Compressive sensing method was proved to be able to perform lower sampling rate than the Nyquist rate yet maintaining good reconstruction quality. In this paper, we present the utilization of compressive sampling to encode video signal efficiently and compare the results with existing video coding standard, i.e. MPEG-4. A frame is first divided into blocks of identical size, and then a sparsity transform is employed to represent the block in a sparser domain. After that, the coefficients will undergo projection transform in order to reduce the data size according to a preset measurement rate. For a more prominent compression ratio, we can apply lower measurement rate. However, this rate also has to comply with the sparsity level of the signal.

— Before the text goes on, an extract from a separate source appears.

[-4.63, -9.81, 14.36], [-3.42, -11.18, 14.66], [-4.39, -7.17, 15.17], [-6.9, -6.56, 15.46], [-5.93, -8.66, 15.88], [-2.21, -10.56, 15.93], [-4.8, -10.22, 17.02], [-3.42, -6.18, 17.07], [-2.44, -8.28, 17.48], [-4.95, -7.67, 17.78], [-3.59, -9.6, 18.28], [-2.38, -10.97, 18.59], [-7.31, -6.1, 19.0], [-6.1, -7.47, 19.31], [-4.74, -9.4, 19.81], [-2.23, -8.79, 20.11], [-1.26, -10.9, 20.52], [-4.88, -6.85, 20.55], [-2.49, -6.52, 21.69], [-3.77, -8.42, 21.71], [-2.79, -10.49, 22.13], [-5.29, -9.91, 22.49], [-4.01, -11.75, 22.94], [-5.14, -7.27, 23.16], [-2.76, -8.4, 23.76], [-1.42, -9.76, 23.98], [-5.19, -11.66, 24.44], [-2.62, -11.04, 24.78], [-4.02, -7.14, 24.95], [-5.4, -8.94, 25.37], [-6.18, -0.09, 7.52], [-10.26, -7.67, 8.06], [-9.4, -9.7, 8.14], [-6.82, -9.17, 8.46], [-0.57, -11.02, 8.79], [-1.56, -6.4, 9.14], [-9.2, -7.61, 9.81], [-8.0, -9.08, 9.95], [-6.72, -10.89, 10.38], [-9.19, -10.28, 10.83], [-0.57, -6.4, 11.23], [-6.86, -8.34, 11.21], [-9.5, -7.98, 12.42], [-0.71, -9.89, 12.41], [-2.1, -6.05, 12.84], [-7.29, -11.38, 13.14], [-8.26, -7.36, 13.64], [-7.05, -8.74, 13.95], [-9.65, -9.81, 14.36], [-8.44, -11.18, 14.66], [-9.41, -7.17, 15.17], [-1.88, -6.56, 15.46], [-0.91, -8.66, 15.88], [-7.23, -10.56, 15.93], [-9.82, -10.22, 17.02], [-8.44, -6.18, 17.07], [-7.46, -8.28, 17.48], [-9.97, -7.67, 17.78], [-8.61, -9.6, 18.28], [-7.4, -10.97, 18.59], [-2.29, -6.1, 19.0], [-1.08, -7.47, 19.31], [-9.76, -9.4, 19.81], [-7.24, -8.79, 20.1], [-6.29, -10.89, 20.51], [-9.89, -6.85, 20.54], [-7.51, -6.53, 21.68], [-8.78, -8.43, 21.69], [-7.82, -10.49, 22.08], [-10.31, -9.89, 22.43], [-9.0, -11.74, 22.93], [-10.15, -7.28, 23.13], [-7.75, -8.43, 23.76], [-6.42, -9.76, 24.06], [-10.24, -11.6, 24.37], [-7.63, -11.09, 24.7], [-9.03, -7.22, 24.95], [-0.49, -8.87, 25.28], [-9.89, -11.62, 42.82], [-3.2, -11.63, 41.78], [-1.46, -8.67, 40.6], [-3.19, -11.61, 38.26], [-1.44, -8.65, 37.13], [-9.9, -11.63, 36.0], [-1.43, -8.64, 33.63], [-9.89, -11.62, 32.5], [-3.21, -11.63, 31.37], [-8.99, -11.29, 28.9], [-1.27, -1.12, 28.07], [-1.27, -9.28, 27.63], [-9.71, -5.68, 42.82], [-3.03, -5.68, 41.78], [-1.29, -2.73, 40.6], [-3.01, -5.67, 38.26], [-1.26, -2.71, 37.13], [-9.73, -5.69, 36.0], [-1.25, -2.7, 33.63], [-9.72, -5.68, 32.5], [-3.04, -5.69, 31.37], [-0.09, -5.17, 29.26], [-3.35, -6.58, 28.02], [-1.38, -4.41, 26.51], [-4.78, -8.65, 42.82], [-8.14, -8.66, 41.78], [-6.4, -5.7, 40.6], [-8.12, -8.64, 38.26], [-6.37, -5.68, 37.13], [-4.8, -8.66, 36.0], [-6.36, -5.67, 33.63], [-4.78, -8.65, 32.5], [-8.14, -8.66, 31.37], [-5.51, -8.83, 28.98], [-8.39, -7.6, 27.96], [-6.5, -4.74, 26.8], [-4.61, -2.71, 42.82], [-7.96, -2.71, 41.78], [-6.57, -11.64, 40.6], [-7.95, -2.7, 38.26], [-6.54, -11.62, 37.13], [-4.62, -2.72, 36.0], [-6.53, -11.61, 33.63], [-4.61, -2.71, 32.5], [-7.97, -2.72, 31.37], [-3.81, -3.07, 29.06], [-6.19, -1.23, 28.02], [-4.27, -10.98, 26.72]], "largest_force_eV_per_A": 0.035}, "notes_on_the_results": {"warnings": ["The joined cell has rearranged, moving an atom of K in K₂Te by 2.4 Å, and another search could end elsewhere."]}, "run_times": ["structure search with the learned potential PET-MAD and D3 (240 atoms): 603 s on 16 vCPUs (Intel Xeon).", "r²SCAN+rVV10 potentials and edges of a bulk crystal in our DFT code (12 atoms): 8 s on 16 vCPUs (AMD EPYC).", "HSE06 band edges of a bulk crystal in our DFT code (12 atoms): 42 s on 16 vCPUs (AMD EPYC).", "r²SCAN+rVV10 potentials and edges of a bulk crystal in our DFT code (3 atoms): 7 s on 16 vCPUs (AMD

At the decoder side, a reconstruction algorithm will be conducted by means of basis pursuit or L1 minimization to guarantee acceptable accuracy. A greater compression factor can be achieved by integrating the motion compensation and estimation techniques with compressive sensing. Inter-frame coding will decrease the number of significant coefficients, hence enhancing the sparse property. For slow motion video, we need fewer reference frames. The group-of-picture size can be made adaptive, i.e. depending on current error level reported by a feedback link from decoder. Principally, the main difference between compressive video sensing and existing video coding is the use of projection matrix to sample the coefficients randomly. After sparsification and projection, the signal may experience subsequent processes, such as quantization, run-length coding, as well as entropy coding.